So you're saying Humans won't develop and adapt to alternative energy processes that replace Oil once it runs out? Some of this process is already underway around the world, Japan with their Space orbit power beaming station for example which will provide continuous solar energy for their nation.
That's the most bizarre thing I have read all week and I've read some bizarre things this week.
Sometimes I'm glad I can keep most of my thoughts logical, for the sake of the future anyway![]()
The rate at which technology is advancing is so fast that by the time we're old most people's lives will likely revolve around augmentation, a combination of man and machine. It's not a story for SciFi movies any more because the principals, theory and research exists already today and the people working on them predict various figures in various tech and science journals, some say 30years whilst others say 50 years etc.
The pure flesh and bone humans we know today most likely won't be the same flesh and bone in say 1000 years time but they'll still be humans no less!
Snipped for space.
Its not built yet and it certainly won't be powering the whole of Japan, and frankly I'd be surprised if it gets done at all in the end. Massive solar station in space is all good and well, getting it there and it not getting damage is another, we have space junk numbering in the thousands of little pieces, with tiny commets and fragments constantly hitting, they want to build really a very very big target.
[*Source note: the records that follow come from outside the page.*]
First-principles data

LuScFe$_{4}$ in F-43m was studied in r2SCAN, where its magnetization M equals 1.18 μB/atom. LiCe2Cu2Si3 in Cmcm was studied in r2SCAN, where its magnetization M equals 0.00 μB/atom. Cr$_{2}$(HF$_{2}$)F$_{5}$ in Aem2 was studied in r2SCAN+U, where its magnetization M equals 0.00 μB/atom. Within r2SCAN+U, Pb$_{4}$Fe$_{5}$O$_{11}$ in I-4 is found to have a magnetization M of 0.00 μB/atom. CuZnAlCrSe$_{4}$ in C2 was studied in r2SCAN+rVV10, where its magnetization M equals 0.50 μB/atom. MoNiB in Pnma was studied in r2SCAN, where its magnetization M equals 0.00 μB/atom. Within r2SCAN, Li$_{3}$CuMo$_{2}$O$_{8}$ in R-3m is found to have a magnetization M of 0.00 μB/atom. ScPd$_{2}$Ag in Fm-3m was studied in PBE, where its magnetization M equals 0.00 μB/atom. Within r2SCAN, cubic ThTaN$_{3}$ is found to have a magnetization M of 0.00 μB/atom. Co$_{2}$NbO$_{6}$ in P4$_{2}$/mnm was studied in r2SCAN, where its magnetization M equals 0.11 μB/atom. CuMnO2 in C2/c was studied in r2SCAN+U, where its magnetization M equals 0.00 μB/atom. CaCl2 in Pbca was studied in r2SCAN+rVV10, where its magnetization M equals 0.00 μB/atom. Within r2SCAN, Li$_{4}$CuSeO$_{6}$ in C2/m is found to have a magnetization M of 0.00 μB/atom. Cs2NiI6 in Fm-3m was studied in r2SCAN+rVV10, where its magnetization M equals 0.00 μB/atom. Within r2SCAN, LuMgAl in Imma is found to have a magnetization M of 0.00 μB/atom. Within r2SCAN+U, Ac$_{2}$NiMnO$_{6}$ in I4/m is found to have a magnetization M of 0.50 μB/atom. Pb$_{6}$Mn$_{6}$O$_{19}$ in R-3m was studied in r2SCAN+U, where its magnetization M equals 0.52 μB/atom. Ba$_{3}$MgN in P6$_{3}$/mmc was studied in r2SCAN, where its magnetization M equals 0.12 μB/atom. Within r2SCAN, CaCoO$_{3}$ in Fdd2 is found to have a magnetization M of 0.00 μB/atom. Within r2SCAN+U, NaMn$_{2}$O$_{4}$ in Cmcm is found to have a magnetization M of 0.00 μB/atom. Within r2SCAN, Ca$_{6}$Cu$_{2}$Sn$_{7}$ in C2/m is found to have a magnetization M of 0.00 μB/atom. Fe$_{7}$RhN in I-4m2 was studied in r2SCAN, where its magnetization M equals 2.29 μB/atom. Within r2SCAN, TmMg$_{3}$ in Pm-3m (remark: 4f moments left out) is found to have a magnetization M of 0.00 μB/atom. Rb$_{2}$MnO$_{3}$ in C2/c was studied in r2SCAN+U, where its magnetization M equals 0.00 μB/atom.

Calculated properties

Calculations on a Si vacancy near the interface of pseudomorphic Si0.5Ge0.5 on Si(001) (3.4 Å into the Si from interface 1, at a site bonded to 4 Si) with TASK (remark: one site in one model; one charge is only metastable; the same calculation in HSE06 missed its lab check) yield a +2/+1 trap level above the Si0.5Ge0.5 valence band edge of -0.49 eV and a +1/0 trap level above the Si0.5Ge0.5 valence band edge of -0.38 eV. Calculations on interstitial H near the interface of SiO2 on Si0.5Ge0.5(001) strained to Si (2.1 Å into the Si0.5Ge0.5 from interface 1, bonded to 2 Si at charge +1, bonded to 1 Si at charge -1) with hybrid DFT (HSE06) (remark: one site in one model; a metastable level; includes a wider rearrangement of the stack; this method missed its lab check) yield a +1/0 trap level above the Si0.5Ge0.5 valence band edge of 0.50 eV, a conduction band minimum of Si0.5Ge0.5 minus the (+1/0) charge transition level of 0.24 eV, a (+1/0) charge transition level above the VBM of amorphous SiO2 of 4.49 eV and a separation between the amorphous SiO2 conduction-band edge and the +1/0 trap level, E_C − E_t of 2.98 eV.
{"formula": "PtPd15", "sg": "P-6m2", "xc": "EAM (force field)", "B_0 [GPa]": 193}
{"formula": "Cs2SrSe2O8", "sg": "R-3m", "xc": "DFT (LDA)", "remark": "doubtful: it includes the strain energy of another functional's geometry", "formation energy from the elements [eV per atom]": -1.8}
{"formula": "Pb6Si3C", "sg": "R3m", "xc": "rMS-RPBEl", "DOS near E_F (about ±0.2 eV) [states/eV per atom]": 0.226}
{"formula": "Mo3P2", "sg": "P4/mbm", "xc": "DFT (PBEsol)", "cell volume per atom [Å^3/atom]": 14}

As for alternative energies in the pipeline, research is just that, it might come up with something brilliant, or something useless, or nothing at all. As it stands currently solar energy as used now, wind and water as used now, will NEVER supply the energy levels we want to use right now, let alone the power requirements a planet with 50-100% more people will have by the time oil becomes rare enough to be priced out of the market, which will happen long before oil actually runs out.
The fact is too power the states in solar, as it stands, needs a space the size of Arizona covered in solar panels, and of course, the problem is electricity doesn't transmit well, which is why you can't put a bunch of nuke stations out in the middle of nowhere, to be effective they have to be fairly close to cities as with all power forms. Its also said that all the manufacturing plants in the world right now making solar panels, would take a couple hundred years to build enough solar panels to cover Arizona, and thats power for the USA's current population, not the population in 50 years.
The way the western world, and China use power now, well you'd expect Africa, further out area's in Asia and everywhere else in the world to be using hugely higher levels of power in 50 years than they are now.
Solar, wind, water, ain't going to cut it. Wind power is a joke, the amount of turbines it needs to create enough power for a town is a joke, and they make noise, and take up a lot of land space, for very little power in return. Hydroelectric power, great for countries with big rivers they can build a damn on, not terrible for countries with large coastlines, useless for area's with low rainfall and deep inland.
Alternative power, as it stands today has ZERO chance of making up the shortfall in power when oil/coal become too expensive to simply burn to run your fridge, tv and computer, all the alternative power sources, combined, wouldn't cope with 1/1000th of the worlds power supply right now, let alone the usage levels we'll be at in 50 years.